- **Your assignment**
Using the text below about Elder Olsen and the General Conference, answer these questions.
(a) From which place was the spirit mentioned in the first sentence brought?
(b) Which two men are named as having deceived Elder Olsen?
(c) With what are the churches becoming leavened?

- **Study text**
=== Section Start ===

He has stood in a divided position in reference to the spirit brought from Minneapolis. He let the burdens fall upon me that never should have come upon me. Had he stood to his post of duty like a man after God’s own heart, the clouds would have broken and light would have come in clear and bright. But his half-and-half position was acting out the Aaron, and God was displeased. We were needed at the heart of the work all the years that we have been away from America.
There is being done in America, by the General Conference, that which the churches in the conferences know nothing about. You were not wanted in their councils. They wanted to get you out of the way. Elder Olsen was not fully in all their projects at first, but they — Harmon Lindsay and A. R. Henry — deceived him. Elder Olsen has betrayed the cause of God. He is not in union with Elder Ellet Waggoner, neither is he in harmony with A. T. Jones. He is yoked up and united with the men who are working at cross-purposes with God, and the churches are becoming leavened with the spirit that prevails at Battle Creek.

=== Section End ===

- **Supplied material**
=== Section Start ===

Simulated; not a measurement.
{"formula": "Rb2IrCl4F2", "space_group": "C2/m", "property": "magnetic ordering temperature, exchange couplings and magnons", "method": {"name": "r²SCAN+rVV10 fit to collinear orders' energies, with a classical Monte Carlo", "program": "The DFT code and UppASD 6.0.2", "known_error": "On insulators in our tests, it came within a quarter of the measured ordering temperature for 8 of 17, and was mostly too high."}, "notes": ["These values belong to the calculated collinear order, which may well not be the real one, and another order would have others.", "The couplings are from the energies of collinear orders, with the relaxed crystal held. 16 runs were made, in cells of up to 36 atoms. The k-meshes have 27 to 63 points.", "The Curie–Weiss temperature is much rougher than an ordering temperature, and can have the wrong sign where couplings compete.", "A coupling's neighbours are the number of such pairs that an atom of its first site has, on average.", "With the same couplings, quantum spins S would have mean-field and Curie–Weiss temperatures (S + 1)/S times as large as these classical ones.", "The values leave out spin–orbit coupling.", "The remaining notes are on the crystal's structure and ground state.", "Without a U, the gap in r²SCAN+rVV10 of a compound with moments on an open d shell can be several times too narrow.", "The magnetic orders were compared without spin–orbit coupling, which is strong on Ir, and can change which is lowest.", "r²SCAN+rVV10 can choose the wrong magnetic order, or give one to a crystal that really has none."], "caution": "Some of these results are doubtful; see the notes after them.", "structure": {"cell": {"a": 11.464, "b": 6.818, "c": 6.922, "beta": 126.6}, "sites": [["Rb", "4i", 0.2494, 0, 0.7071], ["Ir", "2a", 0, 0, 0], ["Cl", "8j", 0.0278, 0.2406, 0.7915], ["F", "4i", 0.2075, 0, 0.2549]], "relaxed_in": "r²SCAN+rVV10", "starting_structure": "a calculated one from the Alexandria database"}, "values": {"curie_temperature_K": null, "mean_field_temperature_K": null, "curie_weiss_temperature_K": 2.5, "model_keeps_the_order": null, "magnon_bandwidth_meV": null, "mean_spins_with_what_they_induce_μB": {"Ir": 1.0}, "chief_couplings": [{"pair": "Ir–Ir", "distance_Å": 6.67, "neighbours": 4, "J_meV": 0.05}, {"pair": "Ir–Ir", "distance_Å": 6.71, "neighbours": 4, "J_meV": 0.15}, {"pair": "Ir–Ir", "distance_Å": 6.82, "neighbours": 2, "J_meV": -0.14}, {"pair": "Ir–Ir", "distance_Å": 6.92, "neighbours": 2, "J_meV": 0.07}, {"pair": "Ir–Ir", "distance_Å": 9.2, "neighbours": 2, "J_meV": -0.02}]}, "ground_state": {"method": "r²SCAN+rVV10", "program": "dft", "energy_above_hull_meV_per_atom": 28, "magnetic_order": "ferromagnetic", "kind_of_order_is_decided_in_this_method": false}, "notes_on_the_results": {"notes": ["They are fitted to E = −Σ J e·e over pairs of unit vectors, so a positive J favours parallel spins. There are 5 couplings, out to 9.2 Å, which take in those of longer bonds. The fit misses the energies by 0.01 meV per spin, where those energies span 0.82 meV per spin.", "All of one atom's couplings add up to: Ir +0.65 meV.", "Cooled in UppASD, the model ends in a spiral with a period of about 31 Å, 0.02 meV per spin below this order. That gain is 5.0% of the cooled state's energy. In that state the Ir–Ir pairs at 6.71 Å that are parallel in this order have a mean cosine of +0.77, and the Ir–Ir pairs at 6.82 Å that are parallel in this order have a mean cosine of +0.17. The gain is under twice what the fit misses its own energies by, so it doesn't show which state is really lower.", "In a classical Monte Carlo (UppASD) the cooled state orders at 1.5 K, against 2.6 K in mean field. Since that state isn't the collinear order that was calculated, neither of its temperatures is given as a value.", "The remaining notes are on the crystal's structure and ground state.", "The magnetic order is undecided, since the lowest states are too close to rank with confidence.", "The gap depends on the order: in r²SCAN+rVV10 and on the same k-points, another state, with opposed spins and no net moment, has a gap that is 0.12 eV wider."]}, "run_times": {"this_property": ["r²SCAN+rVV10 single point, 16 runs (spin-polarised): from 8 s (18 atoms, 54 k-points) to 66 s (36 atoms, 36 k-points) on 16 vCPUs, summing to 5.2 min.", "UppASD, classical Heisenberg Monte Carlo temperature scan with the model's ground state (1 spin and 7 couplings per cell, supercells of some thousands of spins): 29 s on 16 vCPUs (AMD EPYC).", "Together these used 92 vCPU-minutes."]}}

0.397], ["Ga", 0.6667, 0.3333, 0.397], ["Ga", 0.8333, 0.6667, 0.397], ["Ga", 0.8333, 0.1667, 0.397], ["N", 0.1667, 0.6667, 0.3827], ["N", 0.3333, 1.0, 0.3827], ["N", 0.1667, 0.1667, 0.3827], ["N", 0.3333, 0.5, 0.3827], ["N", 0.5, 0.8333, 0.3827], ["N", 0.5, 0.3333, 0.3827], ["N", 0.6667, 0.6667, 0.3827], ["N", 0.8333, 1.0, 0.3827], ["N", 0.6667, 0.1667, 0.3827], ["N", 0.8333, 0.5, 0.3827], ["N", 0.0, 0.8333, 0.3827], ["N", 1.0, 0.3333, 0.3827], ["H", 0.3333, 1.0, 0.3597], ["H", 0.1667, 0.1667, 0.3597], ["H", 0.3333, 0.5, 0.3597], ["H", 0.5, 0.8333, 0.3597], ["H", 0.6667, 0.6667, 0.3597], ["H", 0.6667, 0.1667, 0.3597], ["H", 0.8333, 0.5, 0.3597], ["H", 0.0, 0.8333, 0.3597], ["H", 1.0, 0.3333, 0.3597], ["Ga", 0.9983, 0.498, 0.0003], ["Ga", 0.1711, 0.8348, 0.0004], ["Ga", 0.0008, 0.0001, 0.0008], ["Ga", 0.1643, 0.3317, 0.001], ["Ga", 0.3382, 0.6661, 0.9996], ["Ga", 0.3319, 0.1692, 0.0023], ["Ga", 0.5013, 0.4986, 0.9985], ["Ga", 0.6681, 0.8335, 0.0007], ["Ga", 0.4994, 0.9974, 0.0008], ["Ga", 0.6656, 0.3309, 0.0019], ["Ga", 0.8367, 0.6677, 0.9966], ["Ga", 0.8318, 0.1662, 0.0006], ["N", 0.1694, 0.666, 0.0131], ["N", 0.3345, 0.0022, 0.0148], ["N", 0.1636, 0.1662, 0.0157], ["N", 0.3343, 0.4976, 0.0136], ["N", 0.5018, 0.8322, 0.0154], ["N", 0.4999, 0.3345, 0.015], ["N", 0.6692, 0.6659, 0.0128], ["N", 0.8345, 0.9994, 0.0148], ["N", 0.6648, 0.1633, 0.0156], ["N", 0.8343, 0.5027, 0.0145], ["N", 0.0021, 0.8328, 0.0139], ["N", 0.9994, 0.3333, 0.0152], ["Ga", 0.1671, 0.6664, 0.0578], ["Ga", 0.3337, 0.0003, 0.0586], ["Ga", 0.1657, 0.1665, 0.059], ["Ga", 0.3338, 0.4997, 0.0579], ["Ga", 0.5005, 0.8334, 0.0586], ["Ga", 0.5002, 0.3341, 0.0586], ["Ga", 0.6676, 0.6663, 0.0574], ["Ga", 0.8335, 0.0001, 0.0584], ["Ga", 0.6664, 0.166, 0.0588], ["Ga", 0.8338, 0.5013, 0.058], ["Ga", 0.9996, 0.8327, 0.0579], ["Ga", 0.9997, 0.3333, 0.0586], ["N", 0.0, 0.5, 0.0727], ["N", 0.1667, 0.8333, 0.0727], ["N", 0.0, 0.0, 0.0727], ["N", 0.1667, 0.3333, 0.0727], ["N", 0.3333, 0.6667, 0.0727], ["N", 0.3333, 0.1667, 0.0727], ["N", 0.5, 0.5, 0.0727], ["N", 0.6667, 0.8333, 0.0727], ["N", 0.5, 0.0, 0.0727], ["N", 0.6667, 0.3333, 0.0727], ["N", 0.8333, 0.6667, 0.0727], ["N", 0.8333, 0.1667, 0.0727], ["Ga", 0.0, 0.5, 0.1167], ["Ga", 0.1667, 0.8333, 0.1167], ["Ga", 0.0, 0.0, 0.1167], ["Ga", 0.1667, 0.3333, 0.1167], ["Ga", 0.3333, 0.6667, 0.1167], ["Ga", 0.3333, 0.1667, 0.1167], ["Ga", 0.5, 0.5, 0.1167], ["Ga", 0.6667, 0.8333, 0.1167], ["Ga", 0.5, 0.0, 0.1167], ["Ga", 0.6667, 0.3333, 0.1167], ["Ga", 0.8333, 0.6667, 0.1167], ["Ga", 0.8333, 0.1667, 0.1167], ["N", 0.1667, 0.6667, 0.1311], ["N", 0.3333, 1.0, 0.1311], ["N", 0.1667, 0.1667, 0.1311], ["N", 0.3333, 0.5, 0.1311], ["N", 0.5, 0.8333, 0.1311], ["N", 0.5, 0.3333, 0.1311], ["N", 0.6667, 0.6667, 0.1311], ["N", 0.8333, 1.0, 0.1311], ["N", 0.6667, 0.1667, 0.1311], ["N", 0.8333, 0.5, 0.1311], ["N", 0.0, 0.8333, 0.1311], ["N", 1.0, 0.3333, 0.1311], ["Ga", 0.1667, 0.6667, 0.1751], ["Ga", 0.3333, 1.0, 0.1751], ["Ga", 0.1667, 0.1667, 0.1751], ["Ga", 0.3333, 0.5, 0.1751], ["Ga", 0.5, 0.8333, 0.1751], ["Ga", 0.5, 0.3333, 0.1751], ["Ga", 0.6667, 0.6667, 0.1751], ["Ga", 0.8333, 1.0, 0.1751], ["Ga", 0.6667, 0.1667, 0.1751], ["Ga", 0.8333, 0.5, 0.1751], ["Ga", 0.0, 0.8333, 0.1751], ["Ga", 1.0, 0.3333, 0.1751], ["N", 0.0, 0.5, 0.1895], ["N", 0.1667, 0.8333, 0.1895], ["N", 0.0, 0.0, 0.1895], ["N", 0.1667, 0.3333, 0.1895], ["N", 0.3333, 0.6667, 0.1895], ["N", 0.3333, 0.1667, 0.1895], ["N", 0.5, 0.5, 0.1895], ["N", 0.6667, 0.8333, 0.1895], ["N", 0.5, 0.0, 0.1895], ["N", 0.6667, 0.3333, 0.1895], ["N", 0.8333, 0.6667, 0.1895], ["N", 0.8333, 0.1667, 0.1895], ["Ga", 0.0, 0.5, 0.2335], ["Ga",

=== Section End ===

- **Response area**
(a) It was brought from Minneapolis.
(b) Harmon Lindsay and A. R. Henry are named as having deceived him.
(c) They are becoming leavened with the spirit that prevails at Battle Creek.